The sky was clear, but the trees were tall and the apples small, so the pickers slowed their pace. Bereft of any boxes to pick up, I assigned myself a new task – clearing away the wild grape vines from three small apple trees that were becoming overgrown with them.
It was slow work…detangling, cutting, pulling, the long, clinging vines. The vines were well-established, rising thick from the ground, dripping with blue-purple fruit, twining their fingers around the branches. As I pulled, the grapes crushed in my hands, staining my fingers, my wrist, my gloves, my shirt.
I have trodden the wine press alone, and from the peoples there was no man with me.
It is unusually warm for October, and I am in a strange, contemplative mood. I crawled under the overhanging branches and vines to the base of the tree, finding the roots of the vines and cutting away at them with my pruners. Rootless, they would be easier to pull.
They divide my garments among them, and for my clothing they cast lots.
It is unusually warm for October, and I am in a strange, contemplative mood. I pulled at the vines, yanking in impatience when they refused to yield. I removed them all, the young and the old, the short and the long, leaving the trees free from all burdens, no longer smothered.

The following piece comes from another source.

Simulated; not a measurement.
{"formula": "Zn3(PO4)2·H2O", "space_group": "P2_1/c", "property": "effective masses", "method": {"name": "r²SCAN without spin–orbit coupling or phonons, as the bare bands' conductivity masses, averaged over each edge's carriers at 300 K", "program": "The DFT code and BoltzTraP2 26.3.1", "known_error": "We have no test on bands as narrow as its holes', whose masses depend strongly on the functional, and whose real carriers often hop as small polarons, while in our tests the electrons' masses of 12 semiconductors were 8% off HSE06's."}, "notes": ["A carrier's mass is the harmonic mean over directions.", "The distance to the next band is the least at one k-point, among the states within 0.1 eV of the edge.", "A density-of-states mass gives the effective density of states at 300 K, and can lie under the conductivity mass where a band isn't parabolic.", "The remaining notes are on the crystal's structure and ground state.", "The gap in r²SCAN is typically 20 to 30% too narrow, by our tests."], "values": {"electron_mass_mₑ": 0.46, "electron_masses_by_direction_mₑ": {"along b": 0.44, "normal to the ab plane": 0.45, "along a": 0.49}, "electron_density_of_states_mass_mₑ": 0.45, "effective_density_of_conduction_states_at_300_K_per_cm3": 7.7e+18, "conduction_bottom_at": "Γ", "distance_to_the_next_conduction_band_eV": 0.51, "hole_mass_mₑ": 13, "hole_masses_by_direction_mₑ": {"along b": 6.1, "at 9° from a": 24, "at 9° from the normal to the ab plane": 33}, "hole_density_of_states_mass_mₑ": 9.4, "effective_density_of_valence_states_at_300_K_per_cm3": 7.2e+20, "valence_top_at": "Γ", "distance_to_the_next_valence_band_eV": 0.0}, "structure": {"cell": {"a": 8.703, "b": 4.872, "c": 16.692, "beta": 94.96}, "sites": [["Zn", "4e", 0.0652, 0.2028, 0.3464], ["Zn", "4e", 0.1711, 0.2016, 0.5558], ["Zn", "4e", 0.4195, 0.0083, 0.8194], ["H", "4e", 0.4181, 0.715, 0.0662], ["H", "4e", 0.4311, 0.0468, 0.4071], ["P", "4e", 0.1834, 0.7072, 0.4444], ["P", "4e", 0.2632, 0.0075, 0.2172], ["O", "4e", 0.0365, 0.6475, 0.9031], ["O", "4e", 0.1157, 0.66, 0.7096], ["O", "4e", 0.1378, 0.1011, 0.9515], ["O", "4e", 0.2192, 0.6747, 0.0289], ["O", "4e", 0.242, 0.2322, 0.2826], ["O", "4e", 0.3046, 0.1545, 0.1403], ["O", "4e", 0.316, 0.7445, 0.3929], ["O", "4e", 0.4062, 0.6713, 0.7418], ["O", "4e", 0.4718, 0.232, 0.4174]], "relaxed_in": "r²SCAN", "starting_structure": "a calculated one from the Materials Project"}, "ground_state": {"method": "r²SCAN", "program": "dft", "energy_above_hull_meV_per_atom": 0, "magnetic_order": "none"}, "run_times": {"this_property": ["r²SCAN single point with band energies, 6 runs (64 atoms, 12 k-points): from 21 s (bands at 28 k-points) to 1.9 min (bands at 320 k-points) on 16 vCPUs (AMD EPYC), summing to 7.3 min.", "BoltzTraP2, band interpolation and Boltzmann transport (64 atoms, 10 bands, 344 irreducible k-points): 12 s on 4 vCPUs (AMD EPYC).", "Together these used 2.0 vCPU-hours."]}}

Jesus cried out in a loud voice, saying “Eli, eli, lama sabachthani?” that is, “My God, my God, why have You forsaken me?”
There are some apples on the trees and on the ground around the trees that could not be harvested before because of the vines. I grabbed a bucket to clean them up. It is October, and I am on my knees beneath a tree, picking up stray apples with these grape-stained hands…
there is a sober thankfulness in my heart…
and I know that I am more blessed and more loved than I could ever deserve.
Note: The bible verses are from Isaiah 63:3, Psalm 22:18, and Matthew 27:46, respectively.